» **ABOUT THIS EXERCISE**: Provide the number of lines of the records that include "mass", with no other content.

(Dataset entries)
[Start of Attachment]

First-principles data

- FrLaO2 [#194]: PET-MAD-S 1.6 (machine-learned potential) elastic constant C44 17.54 GPa, Poisson's ratio (Hill average) 0.319, longitudinal speed of sound in a polycrystal 3.962 km/s, transverse speed of sound in a polycrystal 2.043 km/s, elastic Debye temperature 242.6 K
- In3GaS2Se4 [#1]: SevenNet-0+D3(BJ) (machine-learned potential) transverse speed of sound in a polycrystal 1.563 km/s, elastic Debye temperature 175.2 K
- ZrSeTe [#12]: rVV10 lowest optical phonon at the zone centre (negative if imaginary) 62.23 cm⁻¹
- Sr2PCl [#166]: PET-OMat-S (machine-learned potential) shear modulus (Hill average) 17.56 GPa, Young's modulus (Hill average) 43.96 GPa, elastic constant C11 64.01 GPa, elastic constant C12 18.19 GPa, elastic constant C13 16.43 GPa, elastic constant C33 41.59 GPa
- Ni2AgIn3 [#65]: optB88-vdW density of states within about 0.2 eV of the Fermi level 0.510 states/eV per atom
- Cd6HfO8 [#225], lattice parameters set to Ca6HfO8 values: r2SCAN+D3(BJ) (remark: without LO-TO splitting) top optical phonon 592 cm-1
- PtNO2F6 [#65], at 4.5 GPa: HSE06+D3(BJ) largest spin moment on one atom 0.489 μB
- InBiCl6 [#149]: MN12-SX calculated band gap 3.65 eV
- LiHgSeI [#160]: mBJ mean electron mass 0.11 m_e
- SiO2 [#5]: Tersoff (force field) volume 18.7 Å³/atom; vs measured: SiO2 (P3121): volume 12.58 Å³/atom (diffraction)
- LaYGaSi [#38]: HSE06 volume 24.9 Å³/atom
- CoMn [#221]: r2SCAN volume 11.5 Å³/atom
- Br2ICl [#12], biaxially strained by +3% in the (001) plane: TPSSh calculated smallest direct gap 2.100 eV
- Cd2Zn3Se3TeS [#8]: r2SCAN mean electron mass 0.12 m_e
- Ta3Mn2Fe [#123], lattice parameters set to V3Mn2Fe values: LDA net moment 0.00 μB/atom
- ZrTiNi6 [Cmmm]: r2SCAN lattice constant a 5.140 Å, lattice constant b 7.343 Å, lattice constant c 5.164 Å, density 8.371 g/cm³, mean distance to the nearest neighbour 2.520 Å
- Sr2CdBi2 [Cmc21]: r2SCAN+SOC volume 35.7 Å³/atom
- InAsO4 [#141]: PBEsol bulk modulus 140 GPa
- Ba2MgCrO6 [#139], lattice parameters set to Sr2MgCrO6 values: HSE06 calculated smallest direct gap 1.817 eV
- purple plague (AuAl2): r2SCAN volume 18.1 Å³/atom; vs measured: volume 18.00 Å³/atom (diffraction)
- HfRhPtZn [#119]: SOGGA11 density of states within about 0.2 eV of the Fermi level 0.283 states/eV per atom, mean Fermi velocity 7.376 10⁵ m/s, Drude plasma energy (mean over directions) 5.163 eV, Drude plasma energy (in the basal plane) 2.883 eV, Drude plasma energy (along c) 7.959 eV, resistivity times mean free path, ρλ (mean over directions) 14.38 10⁻¹⁶ Ω m²
- CuAu-ordered CuInS2 [#115], biaxially strained by +1% in the (001) plane: r2SCAN energy relative to the unstrained cell 1.049 meV/atom, mean in-plane stress, positive in tension 0.783 GPa
- RbHBrI [#6]: MS0 mean electron mass 0.42 m_e
- CoVO3 [#63]: PBEsol (remark: doubtful) density of states within about 0.2 eV of the Fermi level 0.580 states/eV per atom, spin polarisation near the Fermi level -100 %, largest spin moment on one atom 2.259 μB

DFT results

r2SCAN with spin-orbit coupling predicts that RuSbTa in F-43m, No. 216 has an overall proportion of CBM spin polarization along one axis from r2SCAN of 33 % and a valley splitting energy at the top of the valence band with the r2SCAN meta-GGA of 0.000 meV.
r2SCAN with spin-orbit coupling predicts that ordered Mg0.5Cd0.5Te in R3m, No. 160 has an overall proportion of CBM spin polarization along one axis from r2SCAN of 50 % and a valley splitting energy at the top of the valence band with the r2SCAN meta-GGA of 0.000 meV.
r2SCAN with spin-orbit coupling gives ordered Mg0.25Zn0.75Te in I-42m, No. 121 an overall proportion of CBM spin polarization along one axis from r2SCAN of 50 % and a valley splitting energy at the top of the valence band with the r2SCAN meta-GGA of 0.000 meV.
r2SCAN with spin-orbit coupling predicts that BiLaO2Se in I4mm, No. 107 has an overall proportion of CBM spin polarization along one axis from r2SCAN of 50 % and a valley splitting energy at the top of the valence band with the r2SCAN meta-GGA of 0.000 meV.
r2SCAN with spin-orbit coupling gives BiCs3Pb3 in R3c, No. 161 an overall proportion of CBM spin polarization along one axis from r2SCAN of 50 % and a valley splitting energy at the top of the valence band with the r2SCAN meta-GGA of 0.000 meV.
r2SCAN with spin-orbit coupling gives half-Heusler HfRhSb an overall proportion of CBM spin polarization along one axis from r2SCAN of 33 % and a valley splitting energy at the top of the valence band with the r2SCAN meta-GGA of 0.000 meV.
r2SCAN with spin-orbit coupling predicts that Y2CuTe3Cl in P3m1 has an overall proportion of CBM spin polarization along one axis from r2SCAN of 45 % and a valley splitting energy at the top of the valence band with the r2SCAN meta-GGA of 0.000 meV.
r2SCAN with spin-orbit coupling gives Bi2Li3Lu in I-42d, No. 122 an overall proportion of CBM spin polarization along one axis from r2SCAN of 50 % and a valley splitting energy at the top of the valence band with the r2SCAN meta-GGA of 0.000 meV.
r2SCAN with spin-orbit coupling predicts that CsS3Ta in P2_12_12_1, No. 19 has an overall proportion of CBM spin polarization along one axis from r2SCAN of 91 % and a valley splitting energy at the top of the valence band with the r2SCAN meta-GGA of 0.000 meV.
r2SCAN with spin-orbit coupling gives Rb2AuSn in P-4m2 an overall proportion of CBM spin polarization along one axis from r2SCAN of 50 % and a valley splitting energy at the top of the valence band with the r2SCAN meta-GGA of 0.000 meV.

[GFN1-xTB (tight binding)] white tin (tin), (100) plane strained biaxially by +0.8% (remark: doubtful): elastic strain energy = -112.5 meV atom⁻¹, mean biaxial stress (tension positive) = -8.511 GPa
[r²SCAN+rVV10] Cs2AuAs [Cmcm]: computed band gap = 0.98 eV
[HSE06] Ba2Zn4Al2SiGe [Amm2]: ΔHf = -0.32 eV/atom
[rSCAN] Nb2CdC [P6_3/mmc]: N(E) within ~0.2 eV of EF = 0.396 states/eV per atom
[optB86b-vdW] Y2CuZn [P4/mmm]: N(E) within ~0.2 eV of EF = 0.909 states/eV per atom, mean carrier speed at the Fermi energy = 3.063 10⁵ m/s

[End of Attachment]

» **RESULT**: 3